Drift is the deviation you did not plan for. A wellbore that wanders away from vertical as it deepens has drifted. A pressure gauge that reads 50 psi when the reservoir pressure is actually 47 psi has drifted. A casing ID that is narrower than the rated drift diameter because of a crushing or deformation event has a drift problem. In each case, something has departed from its specified or intended condition in a way that will cause problems downstream if not identified and corrected. The wellbore drift that is not caught early becomes a wellbore collision hazard or a missed target. The gauge drift that is not caught becomes a wrong reservoir pressure estimate that drives a wrong depletion model. The casing drift that is not identified before completion leads to stuck guns and fishing jobs. The thread connecting all three is the same: systematic error that accumulates quietly until it causes a problem significantly more expensive to correct than it would have been to detect. Drift surveys, calibration checks, and drift mandrel runs are not bureaucratic requirements. They are the operational discipline that prevents small, correctable deviations from becoming large, expensive failures.

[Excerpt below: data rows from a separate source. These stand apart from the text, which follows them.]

DFT results

[DFT-r2SCAN] amorphous multicomponent oxide with In, Ga and Zn cations in a mole ratio of 1:1:2, Ga atom (bonded to 4 O and 1 H; to 4 O without the defect; 1.70 Å from the defect) at interstitial H (charge -1; as H on metal; nearest metals Zn at 1.7 Å, Ga at 1.7 Å, Zn at 2.9 Å, Zn at 3.0 Å and In at 3.3 Å) (remark: such values missed their lab check; a learned potential made the glass; usually not the lowest form at this charge; includes a lasting rearrangement of the glass): C_Q(⁷¹Ga) = 11.8 MHz, quadrupolar asymmetry parameter ηQ = 0.07
[r2SCAN+rVV10] bare monoclinic ZrO2(-111), surface Zr atom (bonded to 6 O, and to Cl of the adsorbate; 1.4 Å below the adsorbate-free surface's top heavy atom; one of 4 alike) beside intact adsorbed HfCl4, coverage 0.75 per nm² (remark: partly dissociated, with a bond stretched by over 18%): d_min(Zr–O) = 2.10 Å, d_max(Zr–O) = 2.20 Å, bond length between surface Zr and adsorbate Cl = 2.75 Å
[DFT-r2SCAN] an extra Co atom in amorphous HfO2, charge +1, mean over cells' lowest sites (remark: a learned potential made the glass): net Bader charge of Co = 0.82 e, total magnetic moment = 2 μ_B
[one-shot HSE06 on r2SCAN+rVV10 orbitals and geometries] substrate-free TiO2 film (tetragonal rutile, P42/mnm) with (100) orientation and 6 layers of cations, 2×2 lateral supercell (A = 54 Å²), top and bottom surfaces each carrying 3 H2O (remark: not checked against measurements; these methods wrongly put other TiO2 phases below rutile): E_rel (refs. bulk P42/mnm rutile and free H2O, 0 K) = -3.4 meV per cation
[ωB97M-V/C-PCM//B3LYP-D4] the aqueous cleavage of the Ge-Si bond of Ge(SiH3)(OH)2-SiH3 (a cluster model of SiGe) by water (helped by ethylenediamine), 3 further explicit waters, etchant at 1 mol/L, associative path (remark: this method missed its lab check): Gibbs free energy of association of the separated reactants into the reactant complex at 25 °C = 7.6 kJ mol⁻¹, Gibbs free energy of the first intermediate (adduct) relative to the separated reactants at 25 °C = 36.4 kJ mol⁻¹, free energy of the second transition state (Ge–Si bond breaking) relative to the isolated reactants at 25 °C = 90.2 kJ mol⁻¹, relative free energy of the bond-cleaved second intermediate bearing a new group on its center (25 °C, sum of isolated reactants set to zero) = 86.2 kJ mol⁻¹, Gibbs energy ΔG of transition state 3 (hydrogen transfer step) with respect to infinitely separated reactants at 25 °C = 90.9 kJ mol⁻¹, Gibbs energy ΔG of the post-reactive complex relative to the reactants at infinite separation (25 °C) = -19.1 kJ mol⁻¹
[HISS] m-HfO2, Sc_Hf, total spin moment of 1 μB in the 0 charge state and 0 μB in the -1 charge state (remark: the same atoms are lower as another defect; the host also self-traps holes; from an extrapolated curve; such barriers missed their lab check, and real ones can be far lower): classical barrier for hole capture at charge state -1 (configuration-coordinate diagram) = 0.01 eV, ΔEb for h⁺ capture (Marcus), initial charge state -1 = 0.02 eV
[HSE06 on r2SCAN geometries] amorphous InGaZnO4, O atom (bonded to 2 In and 2 Ga; 3.43 Å from the defect) at interstitial H (charge -1; as a hydroxyl; nearest metals Ga at 2.2 Å, Zn at 2.3 Å, Ga at 2.7 Å, Ga at 2.7 Å and In at 3.0 Å) (remark: such values missed their lab check; a learned potential made the glass; metals trap two of the electrons, and in HSE06 such forms are almost never as stable as charge +1; the sign means little, as η is near 1): ¹⁷O quadrupole coupling constant (C_Q) = -2.87 MHz
[PBEsol on r2SCAN+rVV10 geometries] freestanding GaN thin film with (0001) orientation and 4 cation layers derived from the wurtzite structure (P63mc), 2×2 cell (35 Å²), adsorbed ion pairs at 3 per cell, F⁻ on the positive face, H⁺ on the negative face (remark: not checked against measurements): surface energy γ (mean of both faces, relative to the crystal and free HF at 0 K) = 0.2 J/m^2, E_rel (refs. bulk P63mc WZ and free HF, 0 K) = 45.3 meV per cation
rhombohedral Ru₂BiScO₆ in #146, substitutional Mg on the Sc site, sublattice concentration 1/4
functional: DFT (r2SCAN)
unit-cell parameter a: 5.443 Å
c-axis length: 13.70 Å
average distance from the impurity site to the 6 nearest atoms: 2.155 Å
volume change per atom: -0.794 %

orthorhombic ordered Rb₀.₅Li₀.₅Br in #71
functional: HISS
calculated E_g: 5.90 eV

L10 IrV in #123, (101) surface plane, 17.4-Å-thick slab
functional: r2SCAN+D3(BJ)-ATM
density of states N(E) averaged over approximately E_F ± 0.2 eV: 0.663 states/eV per atom

monoclinic GaZnAgS₃ in #8
functional: DFT (r2SCAN)
CBM effective mass: 0.19 mₑ

tetragonal PtPdGe in #119
functional: N12
density of states N(E) averaged over approximately E_F ± 0.4 eV: 0.337 states/eV per atom

rhombohedral Cr₂Ba₃S₆ in #167
functional: DFT (PBEsol)
remark: not the ground state
largest atomic spin magnetic moment: 2.791 μB

rhombohedral Pt₃NiCaO₈ in #166, neutral Ni on the Pt site, 26-atom supercell, referenced to the pure elements
functional: r2SCAN+rVV10
remark: doubtful: it includes the strain energy of another functional's geometry
energy of formation: -0.76 eV

orthorhombic ordered Mg₀.₅Zn₁.₅Ga in #71, substitutional Sn on the Mg site, sublattice concentration 1/6
functional: BEEF-vdW
remark: doubtful: it includes the strain energy of another functional's geometry
energy of substitution: 0.83 eV

Ir3CoSi2 in Pmc21, (110) surface, 10.4 Å film
functional: HSEsol
remark: doubtful: the run may have ended in a false, metastable or unconverged electronic or spin state
spin polarization ratio near the Fermi energy: 17.28 %

cubic PtCo₄Ti in #216
functional: PBEsol+DMFT
largest persistent d-electron local moment in the paramagnet: 0.712 μB
maximum equal-time d-shell moment: 1.609 μB

rhombohedral silver bismuth telluride in #166, neutral Te-site vacancy, 28-atom supercell, referenced to the pure elements
functional: MS-PBEl
remark: doubtful: it includes the strain energy of another functional's geometry
energy of formation: 1.52 eV

AcLaS4 in Cm
functional: vdW-DF-cx
remark: doubtful: it includes the strain energy of another functional's geometry
formation energy: -1.99 eV atom⁻¹

tetragonal NiMoTi₄ in #123, (110) surface plane, 8.7-Å-thick slab
functional: WC
density of states N(E) averaged over approximately E_F ± 0.2 eV: 1.364 states/eV per atom

monoclinic In₈Te₂Se₃S₃ in #6, substitutional Ge on the In site (site 3 of 8), sublattice concentration 1/16
functional: DFT (r2SCAN)
remark: doubtful: the moment doesn't fit the electron count, so bands are partly filled on this k-mesh
total magnetization of the cell: 0.556 μB
largest atomic spin magnetic moment: 0.082 μB

hexagonal AlRuZr in #189
functional: hybrid DFT (HSE06)
remark: doubtful: it includes the strain energy of another functional's geometry
formation energy: -0.76 eV atom⁻¹

cubic dititanium carbide
functional: r2SCAN+rVV10
density of states N(E) averaged over approximately E_F ± 0.4 eV: 0.494 states/eV per atom

tetragonal Cu₈Co in #139, (001) surface plane, 5.3-Å-thick slab
functional: HSE12s
spin polarization ratio near the Fermi energy: -1.75 %
largest atomic spin magnetic moment: 2.001 μB

cubic AlZnY₂ in #225, (110) surface plane, 10.0-Å-thick slab
functional: DFT (r2SCAN)
density of states N(E) averaged over approximately E_F ± 0.2 eV: 0.846 states/eV per atom

hexagonal ordered HfAs₀.₅P₀.₅ in #194
functional: PET-MAD-S 1.6 (machine-learned potential)
elastic stiffness c44: 127.4 GPa
Poisson's ratio (Voigt–Reuss–Hill average): 0.256
v_L (polycrystal): 4.905 km/s
aggregate shear-wave velocity V_S: 2.810 km/s
θ_D from the mean sound velocity: 350.4 K

LaY3Sc4O12 in Pm, Ti substituting for Sc (site 1 of 2), 1 in 8
functional: hybrid DFT (HSE06)
calculated widest gap in the density of states around E_F: 3.068 eV
calculated occupied-unoccupied gap: 2.529 eV
total magnetization of the cell: 1 μB
largest atomic spin magnetic moment: 0.731 μB

AlB2-type Ga₂Ba in #191, (112̄0) surface plane, 17.5-Å-thick slab
functional: DFT (PBEsol)
work function: 3.17 eV

Hf3MoRu2 in P4/mmm, (110) surface, 11.4 Å film
functional: r2SCAN+SOC
work function: 4.34 eV

tetragonal YMg₅Ca₂ in #139
functional: r2SCAN+D3(BJ)-ATM
formation energy: -0.07 eV atom⁻¹

orthorhombic SnIn₃Ag₂Zr₂ in #69
functional: hybrid DFT (HSE06)
volume per atom: 20.8 Å3/atom

La2Si2O7 in P1, Cl substituting for O (site 11 of 14), 1 in 28
functional: DFT (r2SCAN)
unit-cell parameter a: 6.848 Å
unit-cell parameter b: 7.056 Å
c-axis length: 7.167 Å
mean separation between the doped site and its nearest neighbour (NN): 2.074 Å
volume change per atom: 2.886 %

tetragonal MnRaSbF in #129, (100) surface plane, 4.5-Å-thick slab
functional: DFT (PBEsol)
remark: not the ground state
total magnetic moment per atom: 0.90 μ_B/atom

orthorhombic CdNa₂Br₄ in #65, substitutional Pb on the Na site, sublattice concentration 1/8
functional: PET-MAD-S 1.6 (machine-learned potential)
energy of substitution: 2.32 eV

tetragonal Ag₃La₅ in #123, (110) surface plane, 8.0-Å-thick slab
functional: hybrid DFT (HSE06)
density of states N(E) averaged over approximately E_F ± 0.2 eV: 0.759 states/eV per atom

tetragonal Ag₂YBa in #123, (110) surface plane, 5.3-Å-thick slab
functional: DFT (LDA)
density of states N(E) averaged over approximately E_F ± 0.2 eV: 1.029 states/eV per atom

KTcO3 in P21/m
functional: hybrid DFT (HSE06)
CBM effective mass: 1.86 mₑ

rhombohedral SnIn₂Au₂Pd₃ in #160
functional: hybrid DFT (HSE06)
density of states N(E) averaged over approximately E_F ± 0.4 eV: 0.297 states/eV per atom

Ru2CoNi2Al3 in R3m
functional: SevenNet-0 (machine-learned potential)
elastic stiffness c44: 36.90 GPa
Poisson's ratio (Voigt–Reuss–Hill average): 0.396
v_L (polycrystal): 5.796 km/s
aggregate shear-wave velocity V_S: 2.408 km/s
θ_D from the mean sound velocity: 349.3 K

Calculated properties

Formula & Space group & Case & Method & Remark & Result & lab value \\
\hline
Pb4SnTe5 & Immm, orthorhombic & neutral Va_Pb center (site 1 of 2), 30-atom cell & WC & - & calculated widest DOS gap near the Fermi level EF 0.621 eV; calculated ε(lowest unoccupied) − ε(highest occupied) 0.000 eV & Pb0.8Sn0.2Te (alloy, Fm-3m): band gap 0.21 eV (300 K, p-type, electrolyte contact, near-surface region, capacitance-voltage extrapolation) \\
Y4CNS2 & P2/m, monoclinic & - & OFR2 & - & density of electronic states g(E) within roughly 0.4 eV on either side of the Fermi level 0.236 states/eV per atom & - \\
Hf5ZrC3N3 & P3m1, trigonal & Mo_Hf center (site 3 of 5), 1 in 15 & SevenNet-0 (machine-learned potential) & - & substitution energy 2.1 eV & - \\
PtAu3 & I4/mmm, tetragonal & - & EAM (force field) & - & average volume per atom 17 Å³/atom & - \\
SrLu2O4 (strontium lutetium oxide) & I41/amd, tetragonal & Cl_O center, 1 in 16 & AM05 & doubtful: it includes the strain energy of another functional's geometry & substitution energy 3.8 eV & - \\
ordered LiInS0.5Te1.5 & C2, monoclinic & I_Te center (site 1 of 2), 1 in 12 & hybrid DFT (HSE06) & doubtful: it includes the strain energy of another functional's geometry & substitution energy 1.0 eV & - \\
BaWO4 & C2/c & Ge substituting for O, 1 in 16 & WC & - & calculated widest DOS gap near the Fermi level EF 1.465 eV; calculated ε(lowest unoccupied) − ε(highest occupied) 0.942 eV & - \\
Ti3Mo3Ge2Si & P31m, trigonal & neutral Ti_Ge center, 27-atom cell & hybrid DFT (HSE06) & - & density of electronic states g(E) within roughly 0.4 eV on either side of the Fermi level 0.550 states/eV per atom & - \\
Np2Ni2In & P4/mbm, tetragonal & - & vdW-DF2 & not the ground state & density of electronic states g(E) within roughly 0.2 eV on either side of the Fermi level 1.833 states/eV per atom; spin polarization near the Fermi level 61.54 %; highest spin moment of any atom 3.459 μB & - \\
SC16 GaAs & Pa-3 & W substituting for Ga, 1 in 16 & DFT (PBEsol) & doubtful & net μ_spin per cell 0.481 μB; highest spin moment of any atom 0.257 μB & - \\
Sn5Ge5Si2 & P3m1, trigonal & Al_Ge center (site 1 of 5), 1 in 15 & TM & doubtful: it includes the strain energy of another functional's geometry & substitution energy 0.5 eV & - \\
LaScNiS3 & P21/m, monoclinic & neutral S_i center, 24-atom cell & DFT (PBEsol) & - & calculated ε(lowest unoccupied) − ε(highest occupied) 0.000 eV & - \\
In6Ga2As5Sb3 & Cm & Sn substituting for Sb (site 2 of 3), 1 in 6 & DFT-LDA & doubtful: it includes the strain energy of another functional's geometry & substitution energy 0.7 eV & - \\
gray selenium & - & - & r²SCAN+rVV10 & - & lattice constant a 4.297 Å; c lattice constant 5.037 Å & a = 4.364, c = 4.959 Å (hexagonal, 299 K, X-ray diffraction) \\
BaSrAg2Zn2 & P-3m1 & (11-20) surface, 4.6 Å film & hybrid DFT (HSE06) & doubtful & density of electronic states g(E) within roughly 0.2 eV on either side of the Fermi level 0.496 states/eV per atom & - \\
HfS2 (hafnium disulfide) & R-3m, rhombohedral & 2D form, 3 layers & rVV10 & - & calculated smallest valence-to-conduction band gap at the same k-point 1.909 eV & - \\
Ag3BiTe4 & Pmn21, orthorhombic & - & hybrid DFT (HSE06) & - & calculated band gap 0.0 eV & - \\
Rb2KRhF6 & Fm-3m & (110) surface, 9.4 Å film & DFT (r2SCAN) & - & valence band maximum below the vacuum level 4.9 eV & - \\
gillardite (H6Cu3NiO6Cl2) & - & neutral Va_Cu center, 36-atom cell, from the pure elements & DFT (r2SCAN) & - & formation enthalpy 2.8 eV & - \\
Na3LaAs2 & C2/m, monoclinic & - & DFT (PBEsol) & - & B0 41 GPa & - \\
TaVN & P3m1, trigonal & Bi_Ta center, 1 in 9 & r²SCAN+SOC & - & substitution energy 4.6 eV & - \\
CoCrP2 & Pmc21 & neutral Co vacancy, 32-atom cell & DFT (PBEsol) & - & average outward displacement of the defect's nearest neighbors -0.023 Å; largest displacement of a host atom 0.083 Å & - \\
MgPdNiO4 & Imma, orthorhombic & Pt_Pd center, 1 in 4 & r²SCAN+rVV10 & - & substitution energy -0.3 eV & - \\
CoZnSnO4 & Imma & - & PBE0 & - & calculated widest DOS gap near the Fermi level EF 2.913 eV; calculated ε(lowest unoccupied) − ε(highest occupied) 2.913 eV; highest spin moment of any atom 2.686 μB & - \\
Li4ZnN2(11-20) surface & R-3m, rhombohedral & 7.2 Å film & DFT (r2SCAN) & - & electron affinity χ 2.3 eV & - \\
BaSrCoVO6 & F-43m, cubic & - & PET-OMat-S (machine-learned potential) & - & B0 98 GPa & - \\
LaNiCuGa & R3m & (11-20) surface, 10.5 Å film & HSE12s & doubtful: it includes the strain energy of another functional's geometry & surface energy per unit area 1.2 J m⁻² & - \\
ZrAuIn & F-43m & (110) surface, 20.4 Å film & DFT (PBEsol) & - & vacuum work function 4.1 eV & - \\
ScFe2CP & Cmcm, orthorhombic & Mn_Sc center, 1 in 6 & MACE-MPA-0 (machine-learned potential) & - & substitution energy 3.0 eV & - \\
YAlO3 & Pmc21 & (010) surface, 11.3 Å film & vdW-DF & - & electron affinity χ 2.3 eV & - \\
Ti2IrPdCu2Al2 & P-4m2 & Li substituting for Pd, 1 in 4 & DFT (r2SCAN) & - & substitution energy 1.9 eV & - \\
HfTe2Se & Pm, monoclinic & - & HSEsol & - & calculated band gap 0.0 eV & - \\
Calculated properties

| Compound | Space group | Theory | Result |
|---|---|---|---|
| Ca12MgCu6 | Im-3 | r2SCAN | states at the Fermi level per eV per atom of its element (Ca 3d) 0.57; states at the Fermi level per eV per atom of its element (Cu 3d) 0.042 |
| MgGa | I41/a, tetragonal | r2SCAN | states at the Fermi level per eV per atom of its element (Ga 4s) 0.064; states at the Fermi level per eV per atom of its element (Ga 4p) 0.42 |
| Ba5Ge4 | C2/m, monoclinic | r2SCAN | states at the Fermi level per eV per atom of its element (Ba 5d) 0.22; states at the Fermi level per eV per atom of its element (Ge 4s) 0.010; states at the Fermi level per eV per atom of its element (Ge 4p) 0.097 |
| La2Co3As4 | P-4m2, tetragonal | r2SCAN | states at the Fermi level per eV per atom of its element (La 5d) 0.37; states at the Fermi level per eV per atom of its element (La 4f) 0.081; states at the Fermi level per eV per atom of its element (Co 3d) 0.60; states at the Fermi level per eV per atom of its element (As 4s) 0.020; states at the Fermi level per eV per atom of its element (As 4p) 0.18 |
## InGaZnO4 (IGZO) (space group P2/m), V(O)-V(O), Ga and Zn ordered in rows, charge 0, on the O site with 2 Ga at 1.88 to 2.15 Å and 2 Zn at 1.97 Å, atom: Zn with 4 O at 2.01 to 2.26 Å, 1.7 Å from the defect
r2SCAN ΔSCF results
remark: such values missed their lab check, which had only other elements
change in zinc 2p binding energy from its perfect-crystal value: 0.22 eV
Zn 2p initial-state CLS vs. defect-free bulk: 0.81 eV
final-state relaxation contribution to the Zn 2p BE shift from the perfect-lattice value: -0.59 eV

## the reaction Ir(Me-amd)* + O* → Ir* + CH3NC(CH3)(O)NCH3* on Ir(111), Me-amd: N,N'-dimethylacetamidinate
harmonic transition-state theory on RPBE//rev-vdW-DF2 results
remark: the saddle is only one stage's, and another may be higher; DFT didn't follow the whole path
log10 of the forward rate constant in site⁻¹ s⁻¹ at 200 °C and unit coverages: -14.5
log10 of the forward rate constant in site⁻¹ s⁻¹ at 300 °C and unit coverages: -10.2
log10 of the forward rate constant in site⁻¹ s⁻¹ at 400 °C and unit coverages: -7.1
log10 of the reverse rate constant in s⁻¹ at 300 °C, per site at unit coverages: 7.5

## Nb (niobium) (space group Im-3m), Sn(Nb) center
r2SCAN meta-GGA results
ΔV_rel, 216-site supercell: 2.9 Å^3
shortest defect–Nb distance: 2.94 Å
Bader net charge of the tin atom forming the defect: -0.93 e

## gas-phase dissociation MoH2Cl4⁺ (in loosely held pieces) → MoH2Cl3⁺ (rearranged) + Cl
ωB97M-V//ωB97X-D3(BJ) results
remark: not checked against measurements
energy change on dissociation at 0 K: 2.95 eV

## non-crystalline SiO2 with 4.1 surface OH groups per square nanometer, reaction OH* + MeSO3H → O3SMe* + H2O (MeSO3H = methanesulfonic acid), supercell area of 1.45 nm²
r2SCAN+rVV10 results
remark: this method missed its lab check on barriers; one patch of a glass that a learned potential made; the slab has a lower form
ΔE‡ (from the adsorbed state): 0.64 eV
E_TS − E(separated reactants): -0.60 eV

## theta-tantalum nitride (space group P-6m2), In(Ta)-V(Ta), at the lowest point of the migration energy curve
r2SCAN meta-GGA results
remark: a rival form or path lies close; not checked against measurements
algebraically smallest eigenvalue of P_ij, the elastic dipole tensor (positive if the crystal expands): -13.3 eV
P_2, elastic dipole tensor eigenvalue with P_1 ≤ P_2 ≤ P_3 (positive for expansion): 5.4 eV
maximum eigenvalue of the elastic dipole tensor P_ij (positive = expansive): 7.7 eV

## Sc segregated at the Σ3 (111)[1-10] symmetric tilt grain boundary in fcc Cu, 1 solute atom per 0.66 nm²
DFT (PBEsol) results
remark: only its sign in r2SCAN was checked against measurements
Δ(2γ_int) per solute atom in the Rice-Wang model, solute at its most stable site on either fracture surface (negative = embrittling): -0.59 eV

## Ga-Zn-O in the amorphous phase (Ga:Zn at. ratio 1:5), O atom (bonded to 1 Ga and 2 Zn at 1.79 to 1.93 Å), quenched sample no. 2, free of defects
r2SCAN meta-GGA results
remark: such values missed their lab check; a learned potential made the glass
¹⁷O quadrupole coupling constant (C_Q): -3.60 MHz
electric field gradient asymmetry parameter: 0.64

DFT results

BiO₆SbTi (P-31c, trigonal) / HSE06 / calculated least direct gap 2.97 eV / calculated band gap with spin-orbit coupling 2.80 eV / calculated least direct gap with spin-orbit coupling 2.80 eV
CaAuSi (Pnma) / r²SCAN / absorption of a small sphere in water (400 to 700 nm) 15 μm²/μm³ / absorption of a small sphere in water (700 to 1350 nm) 8.2 μm²/μm³
K2AgAsI6 (R3) / r2SCAN+rVV10 / volume 38.5 Å³ per atom
AgSn₂ (I4/mcm, tetragonal) / r²SCAN / shear modulus 10.8 GPa / Young's modulus 30.7 GPa / Poisson ratio 0.42 / density 8.06 g/cm³ / hydrostatic bulk modulus 64.3 GPa / universal anisotropy index 1.1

Synonyms and Related Terminology
Drift in the wellbore geometry sense is also called wellbore deviation or inclination. Related terms include inclination (the angular departure of the wellbore from vertical, the primary drift measurement), azimuth (the compass direction of wellbore deviation, the second component of directional drift), MWD survey (the real-time measurement that detects and quantifies wellbore drift during drilling), drift mandrel (the mechanical gauge used to verify minimum casing ID), instrument calibration (the process that detects and corrects gauge drift), BHA (the bottom hole assembly whose design controls the tendency for unintentional wellbore drift), formation walk (the azimuthal drift tendency caused by formation anisotropy), and directional drilling (the controlled application of planned drift to reach a subsurface target).